Having learned my lesson, I decided to slow down a bit, which was fairly easy.
"Road work next 10 miles... Be prepared to stop." I could feel my chances of making the
festival slipping away.
Exiting at 233a (11th st), and a left on Harmon put me at Buca. I parked, ran in, and asked the man at the front desk/podium/soap-box if he could see if a party was still in. He asked if I knew the name of the reservation, and I did (Chris Cotrell).
When you do something pathetic, like
wetting yourself, in middle-school, most people will laugh. In fact, everyone will laugh except for
two people: Your teacher, and a true best friend. If your best friend laughs, trust me, they're just a
proxy for the friend that you'll still talk to after college. Instead of laughing, your best friend will give you the "I'm really sorry that such a terrible thing has happened to you,
but I'm glad it's not me."
The host at Buca's gave me that very same look as he said, "They left about 10 minutes ago."
I thanked him and left Buca's, not knowing where
litmus' band would be playing (
Hamline). If only I could have found an
Internet Cafe. Both of the people that I know in Minneapolis were out of town, so I just drove around the one-way-for-a-block streets and circled Loring park a couple of times. I looked for a group of geeks, sure to stand out in a metropolitan population in excess of 2.5 million. I thought that they might have spent a spare hour or so playing on playground equipment, so I circled Loring park again (for a grand total of three times), but only Mac users would have had the dedication to puerile warm fuzziness necessary to brave the chilling rain and tree-toppling wind that laid waste to the Twin Cities all day. If anyone saw a bright Yellow Integra Type-R, complete with a moron inside, hot-lapping Loring park, that was me.

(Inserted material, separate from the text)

Calculated properties

When NaLiTaVO6 [R3] (-2.4% biaxial strain in the (11-20) plane) is calculated with DFT-LDA, the c-axis lattice parameter is 13.04 Å, the D_calc is 5.963 g/cm³, the avg. NN distance rNN is 1.864 Å, the shortest V–X distance (X in the first shell) is 1.717 Å, the distance from V to its farthest first-shell neighbor is 1.775 Å and the lattice strain perpendicular to the (11-20) planes is 2.162 %. We ran DFT (PBEsol) on Y2Ni8GaAl [Cmmm] (-0.5% biaxial strain in the (010) plane) and found that its distance from Al to its farthest first-shell neighbor is 2.429 Å and its lattice strain perpendicular to the (010) planes is 0.402 %. When CoGePtSi [P2_1, #4] (uniaxial strain ε = +2.4% along [100]) is calculated with DFT (PBE), the lattice parameter along the a axis is 4.996 Å, the cell length b is 4.567 Å, the c-axis lattice parameter is 4.964 Å, the D_calc is 10.62 g/cm³, the avg. NN distance rNN is 2.384 Å and the shortest Pt–X distance (X in the first shell) is 2.372 Å. We ran PBE+D3(BJ) on ordered TiReSe3.5Te0.5 [Pm, #6] and found that its mean Ti-site bond distance (CN = 6) is 2.544 Å. When N-phase sodium niobium oxide (+2.4% (0001) biaxial strain) is calculated with HSEsol, the calculated band gap is 3.94 eV. As measured, unstrained NaNbO3 (perovskite, Pbcm) has a band gap of 3.3 eV. When InPdSn4Y2 [P4/mmm, #123] (uniaxial strain ε = +3% along [110]) is calculated with r2SCAN meta-GGA, the N(E) within ~0.2 eV of EF is 0.466 states/eV per atom. When I6Na2Pd [I4/mmm, #139] is calculated with r2SCAN meta-GGA, the D_calc is 4.544 g/cm³, the avg. NN distance rNN is 2.968 Å, the lattice parameter along the a axis is 8.710 Å, the c-axis lattice parameter is 8.803 Å and the mean Na-site bond distance (CN = 8) is 3.809 Å. When a sheet of Sb2S3 (-0.8% uniaxial strain along a shortest lattice vector) is calculated with HSE06@PBE, the calculated lowest direct band-gap energy E_dir is 1.461 eV. When KLiS3Zr [Cmcm, #63] is calculated with PET-OMAD-S+D3(BJ) (machine-learned potential), the volume is 19.9 Å³/atom. We ran MS2 on MoO6SiSn [R3, #146] and found that its maximum local spin moment is 1.691 μ_B. We ran PET-MAD-S 1.6+D3(BJ) (machine-learned potential) on 4H-carborundum (-1% (10-10) biaxial strain) and found that its strain energy is 3.460 meV/atom and its average in-plane normal stress (+ tensile, − compressive) is -5.394 GPa. When CsF6InNi [Imma, #74] is calculated with PBE+U, the lattice parameter along the a axis is 7.532 Å, the cell length b is 7.842 Å and the c-axis lattice parameter is 10.77 Å.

I had been driving around Minneapolis for an hour when I put my tail squarely between my legs and decided to drive home. The drive home proved to be relatively uneventful, until a thumb-sized screw assaulted one of my sparkly new tires (less than 1000 miles), turning a good portion of it into hamburger. I was over a hundred miles from home, and suddenly limited to 50mph by the bicycle-worthy spare. One helpful driver, seeing my
tardigrade cart, efforted to speed me up (white testing our current view of physics) with the momentum of photons. To that end, he drove behind me with his hi-beams on, no more than a car length back, for nearly an hour.
It took just over eight hours to make the 4.5 hour journey back from Minneapolis. What I had thought would be a
frabjous day, ended up being wholly dissapointing. I'll make the next one though.